Dr. Sears never had to face the challenges I faced as a breastfeeding mother; he never had the hormonal changes, and he never had the psychic connection to a baby that a mom has. Yet he speaks as though he has been there and done that and has all the answers, and in my opinion, he expects mothers to do way too much and overplays the danger to a child's emotional health if you aren't the perfect mother at all times to your newborn.

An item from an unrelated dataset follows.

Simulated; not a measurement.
{"formula": "AgVO2(IO3)2", "space_group": "Pccn", "property": "a calculation that gave no result", "of": "relaxed structure and ground state", "method": {"name": "vdW-DF-cx", "program": "VASP 6.6.1", "in_general": "The crystal is relaxed with density functional theory in VASP, a plane-wave PAW code, using vdW-DF-cx, a nonlocal van der Waals functional, with spin. DFT starts from a learned potential's guess (PET-MAD or PET-OMat) where that lies near the starting structure, and from the starting structure too where the guess goes far. A few collinear magnetic orders are tried wherever a moment survives, and the relaxation keeps the starting symmetry unless such an order lowers it. All this is at 0 K, for perfectly ordered crystals, without zero-point energy, spin–orbit coupling or a Hubbard U. VASP gives the energies, forces and stresses, and our own optimiser moves the atoms and the cell, with the stress corrected for the finite cutoff."}, "notes": ["Its times may leave out other runs that it had begun."], "structure": {"relaxed_in": null, "starting_structure": "a measured one from the Crystallography Open Database", "before_relaxation": {"space_group": "Pccn", "cell": {"a": 10.709, "b": 17.599, "c": 14.286}, "sites": [["Ag", "8e", 0.2408, 0.135, 0.2419], ["Ag", "8e", 0.2472, 0.1305, 0.0127], ["V", "8e", 0.2363, 0.605, 0.2347], ["V", "8e", 0.2375, 0.6113, 0.9906], ["I", "8e", 0.0036, 0.5125, 0.3763], ["I", "8e", 0.014, 0.217, 0.6242], ["I", "8e", 0.0176, 0.7065, 0.6231], ["I", "8e", 0.0403, 0.0181, 0.3755], ["O", "8e", 0.0689, 0.1196, 0.6229], ["O", "8e", 0.0716, 0.1034, 0.1226], ["O", "8e", 0.1015, 0.1341, 0.8796], ["O", "8e", 0.1036, 0.1126, 0.3793], ["O", "8e", 0.107, 0.2466, 0.7253], ["O", "8e", 0.1085, 0.6657, 0.7213], ["O", "8e", 0.1101, 0.2498, 0.0274], ["O", "8e", 0.112, 0.5272, 0.2759], ["O", "8e", 0.1161, 0.5231, 0.4722], ["O", "8e", 0.1189, 0.6729, 0.5283], ["O", "8e", 0.1263, 0.6679, 0.024], ["O", "8e", 0.1288, 0.5194, 0.9771], ["O", "8e", 0.1345, 0.5142, 0.778], ["O", "8e", 0.1404, 0.674, 0.2209], ["O", "8e", 0.242, 0.6294, 0.8755], ["O", "8e", 0.2495, 0.5663, 0.1263]]}}, "notes_on_the_results": {"notes": ["It was stopped before it finished."]}, "run_times": {"this_calculation": ["The learned potential PET-OMat, first guess at the structure, which DFT may not use (192 atoms): 44 s on 4 vCPUs (AMD EPYC).", "VASP, vdW-DF-cx single point, 2 runs (192 atoms, 2 k-points, spin-polarised, light settings): 2.9 to 4.0 h each on 32 vCPUs (AMD EPYC).", "The learned potential PET-OMat, finite-difference Hessian to precondition DFT's relaxation, 2 runs (192 atoms): 70 to 94 s each on 4 vCPUs.", "VASP, vdW-DF-cx relaxation, unfinished, 2 runs (192 atoms, 2 k-points): 10 h each on 32 vCPUs (AMD EPYC).", "Together these used 860 vCPU-hours."]}}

I actually like a lot of the stuff he has about older children, but if he has negative things to say about homosexuality, then I'd be happy to do without him.

Namaste!


AMEN to that! I am so RELIEVED to hear someone felt that way, too!
post #19 of 81
I like his Baby Book. It was the best I could find for a reference about different stages, etc.. for the first few years. I like to flip through sometimes and get a feel for what might be coming up with ds, and it's easy to check out info on rashes or whatever if I have a question.
That said.
I don't like the tone, I find it rather patronizing. Dh has the same issue with it. When we first got hte book, before ds was born, he started reading and told me he didn't like hte book because he felt insulted. Here's dh, reading that 'if your newborn cries, pick him up'. 'hold your baby.' And all we could think was, well, duh! Of course we're going to hold him a lot! Maybe a lot of people really do need to be told that stuff, I don't know, but in my family and all the people I know it's kind of taken for granted that you hold them. Baby carriers were never novel to us because it meant you were actuall yholding hte kid, they were just a great tool to make it easier to hold them as much as they need. So a lot of that stuff seemd like plain common sense, not some radical new thing. Maybe my family is just odd.
I'm glad Dr. Sears is out there, and so well known as an AP advocate. His work is very accesible and that's good, especially for people who maybe don't have much support for this kind of parenting. But I won't be seeking out his books specifically as ds grows. Especially because of hte christian angle. Not that there's anything wrong with that really, but it's definitely not for us.

ETA
wasn't there also some big to-do about him associating his name with a formula brand or somehting like htat? I know that turned a lot of people off of liking him so much.